Therefore, in cooperation with the internal cables, the
fillers/blanks present a more rounded continuous circular profile
between adjacent cables, so that when the outer insulative jacket
is extruded over the SFP cables and the blanks, the resulting trunk
cable maintains a substantially circular configuration.
[0008] The circular configuration of the trunk cable also provides
a better means of securing the cable to the backshell. This is
because, typically, the cables have a required retention force in
the backshell. Accordingly, it would be difficult to obtain a good
cable retention on a non-round cable assembly without doing damage
to the cable.
[0009] These and other objects, features and advantages of the
Present Disclosure will be clearly understood through a
consideration of the following detailed description.

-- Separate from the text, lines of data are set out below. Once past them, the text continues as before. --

Relaxed structures from a DFT study of an O vacancy near the interface of amorphous HfO2 on amorphous InGaZnO4

They can include metastable forms and reference structures, such as a clean host or a free molecule. Learned potentials proposed many of the starting structures, and made any amorphous part.

A periodic cell (Ga20Hf40In20O159Zn20, charge +1, net moment 1 μB), relaxed in r2SCAN:
259
Lattice="11 0 0 0 11 0 0 0 26.3517" pbc="T T T"
O 7.888 1.037 0.04
O 6.088 8.367 0.08
In 1.753 9.288 0.24
O 5.211 0.05 0.44
O 4.418 5.691 0.412
Ga 0.876 4.333 0.713
O 3.483 8.255 0.651
O 10.36 5.563 0.839
In 9.533 2.151 0.916
Zn 5.284 1.998 0.988
O 0.25 7.931 1.105
O 7.642 9.769 1.512
Zn 7.029 7.504 1.583
O 7.214 5.42 1.696
In 4.883 9.557 1.831
O 0.782 10.275 1.837
In 1.915 1.03 1.915
In 9.723 9.557 1.865
O 0.8 2.844 1.983
O 1.874 5.374 1.95
Zn 7.308 0.571 2.104
O 3.699 2.142 2.167
Ga 9.028 5.502 2.24
In 3.694 6.582 2.203
O 6.672 2.395 2.348
O 8.835 7.458 2.281
Ga 0.713 6.776 2.48
O 9.306 0.802 2.624
O 9.257 3.642 2.654
O 5.416 7.737 2.763
O 3.246 10.447 2.817
Zn 2.975 3.76 2.866
Zn 6.249 4.181 2.917
O 2.052 7.825 3.122
O 4.548 4.864 3.419
O 5.888 10.839 3.422
O 10.507 5.925 3.615
Ga 1.665 9.61 3.571
Zn 4.29 0.95 3.7
In 0.148 3.841 3.797
Zn 8.187 2.449 3.888
O 10.402 9.274 3.919
O 1.269 0.612 4.072
O 7.756 5.974 4.523
In 9.194 7.598 4.526
In 10.236 0.365 4.586
O 2.047 4.019 4.564
In 5.886 7.186 4.73
O 3.778 6.83 4.925
Ga 6.875 10.388 4.884
O 6.797 3.293 5.029
O 7.367 8.664 4.983
O 8.209 0.706 5.222
O 10.244 2.611 5.186
O 3.807 1.744 5.376
O 2.147 9.435 5.424
In 3.75 4.796 5.495
Ga 7.34 4.812 5.905
In 2.095 0.622 6.056
Zn 5.468 2.187 6.12
Ga 3.102 8.017 6.106
O 5.732 5.641 6.319
O 6.037 0.109 6.382
O 9.999 7.501 6.48
O 0.027 10.716 6.462
O 4.83 8.508 6.739
Zn 0.485 8.775 6.718
Ga 10.723 3.025 6.925
Ga 7.794 1.009 7.094
O 0.164 4.747 7.359
O 8.405 4.889 7.419
O 1.916 7.406 7.354
O 3.409 4.44 7.519
Ga 4.928 10.17 7.523
O 1.091 1.898 7.578
Ga 9.849 6.065 7.573
O 6.546 2.292 7.741
Zn 5.691 7.019 7.704
O 3.196 10.774 7.712
O 9.285 2.164 7.784
Zn 1.847 5.566 7.96
O 8.499 10.585 8.03
In 10.464 0.344 8.386
O 7.283 7.323 8.726
O 0.685 9.486 8.795
In 7.957 3.468 8.981
Zn 2.181 2.205 9.098
O 5.765 10.471 9.134
Ga 4.337 4.526 9.171
O 4.651 6.418 9.24
Ga 2.433 9.999 9.237
O 10.332 6.563 9.341
In 7.648 9.242 9.317
Zn 5.63 1.46 9.49
O 4.038 2.712 9.59
O 3.727 8.886 9.904
O 2.478 5.429 9.956
Ga 10.96 8.24 9.955
O 6.206 4.444 10.052
O 2.328 0.454 10.322
O 7.36 1.928 10.303
O 10.257 0.716 10.376
Ga 3.269 7.137 10.436
In 6.406 6.581 10.546
O 9.392 8.937 10.613
O 9.194 3.925 10.727
O 1.419 2.769 10.847
Ga 9.736 5.675 10.878
O 1.468 7.841 11.012
Ga 4.965 9.964 11.012
O 6.527 8.812 11.137
In 8.505 0.624 11.422
O 5.164 0.806 11.422
Ga 1.703 4.47 11.377
Zn 0.808 0.718 11.526
In 3.461 1.97 11.621
Zn 6.745 3.25 11.701
O 8.217 6.379 11.651
O 4.549 6.716 11.912
O 0.216 5.406 11.982
O 3.331 4.05 12.243
In 8.514 8.357 12.517
O 4.107 9.523 12.61
In 9.75 3.25 12.689
Ga 1.102 8.228 12.794
O 10.688 1.455 13.02
O 7.82 2.039 12.971
Ga 4.491 5.204 12.974
O 1.034 10.019 13.011
O 8.529 10.373 13.07
O 6.186 4.427 13.2
O 2.535 1.304 13.344
O 10.419 7.585 13.334
Zn 5.307 8.233 13.289
O 0.863 3.877 13.831
Zn 7.62 5.869 13.773
O 7.037 7.674 13.81
Zn 2.967 10.421 13.819
Zn 10.306 10.6 13.798
O 9.27 4.782 13.987
O 1.975 7.108 14.026
Hf 0.305 5.807 14.215
Hf 1.125 2.054 14.531
Hf 6.981 1.105 14.672
O 4.344 5.338 14.834
O 5.125 2.149 15.09
O 4.49 8.258 15.089
O 0.235 0.195 15.476
Hf 5.855 4.032 15.459
O 8.328 0.068 15.61
O 10.308 2.631 15.627
O 7.605 2.77 15.637
O 5.644 10.771 15.666
O 7.278 5.423 15.817
Hf 3.312 6.833 15.801
O 2.861 10.61 15.781
O 10.198 6.077 15.903
O 2.418 2.413 16.04
O 1.693 5.5 16.035
Hf 9.12 4.309 16.121
Hf 4.155 1.078 16.541
Hf 9.633 1.041 16.634
Hf 5.643 8.956 16.617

BRIEF DESCRIPTION OF THE FIGURES
[0010] The organization and manner of the structure and operation
of the Present Disclosure, together with further objects and
advantages thereof, may best be understood by reference to the
following Detailed Description, taken in connection with the
accompanying Figures, wherein like reference numerals identify like
elements, and in which:
[0011] FIG. 1 illustrates a cross-sectional view of a QSFP trunk
cable constructed in accordance with the Present Disclosure;
[0012] FIG. 2 is a cross-sectional view of a known trunk cable with
three internal cables illustrating an approximate triangular outer
configuration;
[0013] FIG. 3 is a cross-sectional view of a known trunk cable with
four internal cables illustrating a non-circular outer
configuration;
[0014] FIG. 4 is a cross-sectional view of a trunk cable with two
internal cables constructed in accordance with the Present
Disclosure;
[0015] FIG. 5 is a cross-sectional view of a trunk cable with three
internal cables constructed in accordance with the Present
Disclosure; and
[0016] FIG. 6 is an exploded view of a cable breakout housing which
receives a trunk cable constructed in accordance with the Present
Disclosure.
DESCRIPTION OF THE PREFERRED EMBODIMENTS
[0017] While the Present Disclosure may be susceptible to
embodiment in different forms, there is shown in the Figures, and
will be described herein in detail, specific embodiments, with the
understanding that the Present Disclosure is to be considered an
exemplification of the principles of the Present Disclosure, and is
not intended to limit the Present Disclosure to that as
illustrated.
[0018] As such, references to a feature or aspect are intended to
describe a feature or aspect of an example of the Present
Disclosure, not to imply that every embodiment thereof must have
the described feature or aspect. Furthermore, it should be noted
that the description illustrates a number of features. While
certain features have been combined together to illustrate
potential system designs, those features may also be used in other
combinations not expressly disclosed. Thus, the depicted
combinations are not intended to be limiting, unless otherwise
noted.
[0019] In the embodiments illustrated in the Figures,
representations of directions such as up, down, left, right, front
and rear, used for explaining the structure and movement of the
various elements of the Present Disclosure, are not absolute, but
relative. These representations are appropriate when the elements
are in the position shown in the Figures. If the description of the
position of the elements changes, however, these representations
are to be changed accordingly.
[0020] As noted above, the Present Disclosure is directed to
improving the outer configuration of multi-wire cables, resulting
in a better fit of the cables in backshells. The Present Disclosure
is described in terms of a data communications trunk cable utilized
for QSFP applications, as it contains four internal SFP cables.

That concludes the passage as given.